_EXERCISE INSTRUCTIONS_
The whole listing is to be restated, character for character.

_SOURCE MATERIAL_

—————

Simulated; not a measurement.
{"formula": "HfRhGa5", "space_group": "P4/mmm", "property": "orbital make-up of the electronic states", "method": {"name": "r²SCAN, with Löwdin's projections of the states", "program": "our DFT code", "known_error": "In our tests on 61 crystals, our DFT code and VASP agreed within 0.05 eV on a centre and 1 point on a share nine times in ten, but another choice of orbitals often changes a share by 10 to 60% of itself, and typically moves a centre by 0.1 eV, or by 0.3 for an early metal's d and 0.7 for a metal's p."}, "notes": ["Our DFT code projects the states on free atoms' orbitals, made orthogonal by Löwdin's method, and our own script averages over energy, so counts and shares are approximate.", "A shell's centre is the mean energy of the middle 80% of its filled states, over all its element's atoms, and its marks are the means around their 10% and 90% points. Its count includes its share of the bonds, so a formally empty shell has one too.", "Energies are from the Fermi level, and states are counted down to −12 eV, or −17 for Hf 5d, Ga 4s and Ga 4p. A shell may have gaps between its marks, so its centre is a mean and needn't be a level. Weight in a distant band can pull a mark far out, and the centre too.", "Densities of states are of both spins, and are converged to about 5%, except beside narrow peaks and in dips. Those at the Fermi level are averaged over about 0.1 eV, so beside a steep edge they take in its tail.", "The rest of the states lies in shells that aren't named, such as most elements' outer s, or in no orbital, as between the atoms. Most metals' empty p shells aren't projected on, so their neighbours' counts and shares take in part of that weight.", "These states are calculated without spin–orbit coupling, which would split Hf 5d."], "structure": {"cell": {"a": 4.2, "c": 6.614}, "sites": [["Hf", "1a", 0, 0, 0], ["Rh", "1b", 0, 0, 0.5], ["Ga", "1c", 0.5, 0.5, 0], ["Ga", "4i", 0, 0.5, 0.2933]], "relaxed_in": "r²SCAN", "starting_structure": "a calculated one, made by putting other elements into a structure from the Materials Project or the Crystallography Open Database and relaxing it with the learned potential PET-OMat"}, "values": {"filled_shells": {"Hf 5d": {"electrons_per_atom": 3.3, "centre_eV": -3.21, "lower_mark_eV": -7.4, "upper_mark_eV": -0.7}, "Rh 4d": {"electrons_per_atom": 8.4, "centre_eV": -3.45, "lower_mark_eV": -5.6, "upper_mark_eV": -1.6}, "Ga 4s": {"electrons_per_atom": 1.0, "centre_eV": -7.2, "lower_mark_eV": -10.4, "upper_mark_eV": -3.0}, "Ga 4p": {"electrons_per_atom": 2.0, "centre_eV": -4.3, "lower_mark_eV": -9.0, "upper_mark_eV": -1.1}}, "states_at_the_fermi_level_per_eV_per_atom": 0.3, "mean_states_per_eV_per_atom_in_ranges_from_the_fermi_level": {"−1.5 to 0 eV": 0.31, "−0.3 to 0 eV": 0.3, "0 to 0.3 eV": 0.33, "0 to 1.5 eV": 0.41}, "shares_at_the_fermi_level_percent": {"Ga 4p": 41, "Hf 5d": 25, "Ga 4s": 15, "Rh 4d": 14, "the rest": 5}, "states_at_the_fermi_level_per_eV_per_atom_of_its_element": {"Hf 5d": 0.53, "Rh 4d": 0.3, "Ga 4s": 0.063, "Ga 4p": 0.18}}, "ground_state": {"method": "r²SCAN", "program": "our DFT code", "energy_above_hull_meV_per_atom": 0, "magnetic_order": "none"}, "notes_on_the_results": {"notes": ["Within 1.5 eV of the Fermi level the density of states, per eV and atom and averaged over about 0.1 eV, is highest (0.58) at the upper end of that range. Within 1.5 eV of the Fermi level it is lowest (0.28) at −0.35 eV."]}, "run_times": {"this_property": ["Our DFT code, r²SCAN single point with density of states (7 atoms, 486 k-points, 2,560-point k-mesh for the density of states): 44 s on 4 vCPUs (AMD EPYC)."]}}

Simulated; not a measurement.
{"formula": "Ra3Si4P6", "space_group": "P2_1/m", "property": "Bader charges", "method": {"name": "r²SCAN+rVV10, with Bader's analysis of the density", "program": "our DFT code", "known_error": "In our tests on over 100 crystals, our DFT code's and VASP's mean charges of an element differed by 0.01 e in the median, and by about 0.3 e at most, in perchlorates, where our DFT code's match a calculation with all the electrons."}, "notes": ["Sites are numbered by element in the order of the structure's list, and are given only where an element's atoms differ by 0.05 e or more.", "A Bader charge is not an oxidation state: in a salt it's usually smaller, and in an alloy it also counts how the atoms share the space.", "Our own script averages the atoms' charges, and gives any maximum of the density on a bond between two like atoms of a non-metal or metalloid to those atoms.", "The values leave out spin–orbit coupling.", "The remaining notes are on the crystal's structure and ground state.", "Nearly all the compounds of Ra from which the hull is built are copies of like elements' compounds, so a missing competing phase is likelier than usual."], "caution": "The crystal's structure or ground state is in some doubt; see the notes after the results.", "structure": {"cell": {"a": 7.595, "b": 7.399, "c": 11.78, "beta": 99.25}, "sites": [["Ra", "2e", 0.001, 0.25, 0.0029], ["Ra", "2e", 0.4113, 0.25, 0.6453], ["Ra", "2e", 0.9087, 0.25, 0.6365], ["Si", "2e", 0.3236, 0.25, 0.2944], ["Si", "2e", 0.8238, 0.25, 0.2941], ["Si", "4f", 0.4776, 0.5793, 0.9111], ["P", "2e", 0.1017, 0.25, 0.4071], ["P", "2e", 0.6026, 0.25, 0.4095], ["P", "4f", 0.2053, 0.5043, 0.819], ["P", "4f", 0.2961, 0.0043, 0.1814]], "relaxed_in": "r²SCAN+rVV10", "starting_structure": "a guess, made by putting other elements into another crystal's structure, with its cell estimated from like compounds, by learned potentials and a fit to DFT's volumes"}, "values": {"mean_charges_e": {"Ra": 1.42, "Si": 1.48, "P": -1.7}, "charges_of_unlike_sites_e": {"Si1": 1.96, "Si2": 1.95, "Si3": 1.01, "P1": -1.69, "P2": -1.62, "P3": -1.72, "P4": -1.72}, "mean_basin_volumes_Å3": {"Ra": 29.9, "Si": 12.4, "P": 31.3}}, "ground_state": {"method": "r²SCAN+rVV10", "program": "our DFT code", "energy_above_hull_meV_per_atom": 0, "magnetic_order": "none"}, "notes_on_the_results": {"notes": ["The remaining notes are on the crystal's structure and ground state.", "At its size, the gap in r²SCAN+rVV10 is typically 20 to 40% too narrow, by our tests, and can be under half the real one."]}, "run_times": {"this_property": ["Our DFT code, r²SCAN+rVV10 single point with Bader charges (26 atoms, 60 k-points): 39 s on 16 vCPUs (Intel Xeon)."]}}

—————

_OUTPUT FOR THIS TASK_
Simulated; not a measurement.
{"formula": "HfRhGa5", "space_group": "P4/mmm", "property": "orbital make-up of the electronic states", "method": {"name": "r²SCAN, with Löwdin's projections of the states", "program": "our DFT code", "known_error": "In our tests on 61 crystals, our DFT code and VASP agreed within 0.05 eV on a centre and 1 point on a share nine times in ten, but another choice of orbitals often changes a share by 10 to 60% of itself, and typically moves a centre by 0.1 eV, or by 0.3 for an early metal's d and 0.7 for a metal's p."}, "notes": ["Our DFT code projects the states on free atoms' orbitals, made orthogonal by Löwdin's method, and our own script averages over energy, so counts and shares are approximate.", "A shell's centre is the mean energy of the middle 80% of its filled states, over all its element's atoms, and its marks are the means around their 10% and 90% points. Its count includes its share of the bonds, so a formally empty shell has one too.", "Energies are from the Fermi level, and states are counted down to −12 eV, or −17 for Hf 5d, Ga 4s and Ga 4p. A shell may have gaps between its marks, so its centre is a mean and needn't be a level. Weight in a distant band can pull a mark far out, and the centre too.", "Densities of states are of both spins, and are converged to about 5%, except beside narrow peaks and in dips. Those at the Fermi level are averaged over about 0.1 eV, so beside a steep edge they take in its tail.", "The rest of the states lies in shells that aren't named, such as most elements' outer s, or in no orbital, as between the atoms. Most metals' empty p shells aren't projected on, so their neighbours' counts and shares take in part of that weight.", "These states are calculated without spin–orbit coupling, which would split Hf 5d."], "structure": {"cell": {"a": 4.2, "c": 6.614}, "sites": [["Hf", "1a", 0, 0, 0], ["Rh", "1b", 0, 0, 0.5], ["Ga", "1c", 0.5, 0.5, 0], ["Ga", "4i", 0, 0.5, 0.2933]], "relaxed_in": "r²SCAN", "starting_structure": "a calculated one, made by putting other elements into a structure from the Materials Project or the Crystallography Open Database and relaxing it with the learned potential PET-OMat"}, "values": {"filled_shells": {"Hf 5d": {"electrons_per_atom": 3.3, "centre_eV": -3.21, "lower_mark_eV": -7.4, "upper_mark_eV": -0.7}, "Rh 4d": {"electrons_per_atom": 8.4, "centre_eV": -3.45, "lower_mark_eV": -5.6, "upper_mark_eV": -1.6}, "Ga 4s": {"electrons_per_atom": 1.0, "centre_eV": -7.2, "lower_mark_eV": -10.4, "upper_mark_eV": -3.0}, "Ga 4p": {"electrons_per_atom": 2.0, "centre_eV": -4.3, "lower_mark_eV": -9.0, "upper_mark_eV": -1.1}}, "states_at_the_fermi_level_per_eV_per_atom": 0.3, "mean_states_per_eV_per_atom_in_ranges_from_the_fermi_level": {"−1.5 to 0 eV": 0.31, "−0.3 to 0 eV": 0.3, "0 to 0.3 eV": 0.33, "0 to 1.5 eV": 0.41}, "shares_at_the_fermi_level_percent": {"Ga 4p": 41, "Hf 5d": 25, "Ga 4s": 15, "Rh 4d": 14, "the rest": 5}, "states_at_the_fermi_level_per_eV_per_atom_of_its_element": {"Hf 5d": 0.53, "Rh 4d": 0.3, "Ga 4s": 0.063, "Ga 4p": 0.18}}, "ground_state": {"method": "r²SCAN", "program": "our DFT code", "energy_above_hull_meV_per_atom": 0, "magnetic_order": "none"}, "notes_on_the_results": {"notes": ["Within 1.5 eV of the Fermi level the density of states, per eV and atom and averaged over about 0.1 eV, is highest (0.58) at the upper end of that range. Within 1.5 eV of the Fermi level it is lowest (0.28) at −0.35 eV."]}, "run_times": {"this_property": ["Our DFT code, r²SCAN single point with density of states (7 atoms, 486 k-points, 2,560-point k-mesh for the density of states): 44 s on 4 vCPUs (AMD EPYC)."]}}

Simulated; not a measurement.
{"formula": "Ra3Si4P6", "space_group": "P2_1/m", "property": "Bader charges", "method": {"name": "r²SCAN+rVV10, with Bader's analysis of the density", "program": "our DFT code", "known_error": "In our tests on over 100 crystals, our DFT code's and VASP's mean charges of an element differed by 0.01 e in the median, and by about 0.3 e at most, in perchlorates, where our DFT code's match a calculation with all the electrons."}, "notes": ["Sites are numbered by element in the order of the structure's list, and are given only where an element's atoms differ by 0.05 e or more.", "A Bader charge is not an oxidation state: in a salt it's usually smaller, and in an alloy it also counts how the atoms share the space.", "Our own script averages the atoms' charges, and gives any maximum of the density on a bond between two like atoms of a non-metal or metalloid to those atoms.", "The values leave out spin–orbit coupling.", "The remaining notes are on the crystal's structure and ground state.", "Nearly all the compounds of Ra from which the hull is built are copies of like elements' compounds, so a missing competing phase is likelier than usual."], "caution": "The crystal's structure or ground state is in some doubt; see the notes after the results.", "structure": {"cell": {"a": 7.595, "b": 7.399, "c": 11.78, "beta": 99.25}, "sites": [["Ra", "2e", 0.001, 0.25, 0.0029], ["Ra", "2e", 0.4113, 0.25, 0.6453], ["Ra", "2e", 0.9087, 0.25, 0.6365], ["Si", "2e", 0.3236, 0.25, 0.2944], ["Si", "2e", 0.8238, 0.25, 0.2941], ["Si", "4f", 0.4776, 0.5793, 0.9111], ["P", "2e", 0.1017, 0.25, 0.4071], ["P", "2e", 0.6026, 0.25, 0.4095], ["P", "4f", 0.2053, 0.5043, 0.819], ["P", "4f", 0.2961, 0.0043, 0.1814]], "relaxed_in": "r²SCAN+rVV10", "starting_structure": "a guess, made by putting other elements into another crystal's structure, with its cell estimated from like compounds, by learned potentials and a fit to DFT's volumes"}, "values": {"mean_charges_e": {"Ra": 1.42, "Si": 1.48, "P": -1.7}, "charges_of_unlike_sites_e": {"Si1": 1.96, "Si2": 1.95, "Si3": 1.01, "P1": -1.69, "P2": -1.62, "P3": -1.72, "P4": -1.72}, "mean_basin_volumes_Å3": {"Ra": 29.9, "Si": 12.4, "P": 31.3}}, "ground_state": {"method": "r²SCAN+rVV10", "program": "our DFT code", "energy_above_hull_meV_per_atom": 0, "magnetic_order": "none"}, "notes_on_the_results": {"notes": ["The remaining notes are on the crystal's structure and ground state.", "At its size, the gap in r²SCAN+rVV10 is typically 20 to 40% too narrow, by our tests, and can be under half the real one."]}, "run_times": {"this_property": ["Our DFT code, r²SCAN+rVV10 single point with Bader charges (26 atoms, 60 k-points): 39 s on 16 vCPUs (Intel Xeon)."]}}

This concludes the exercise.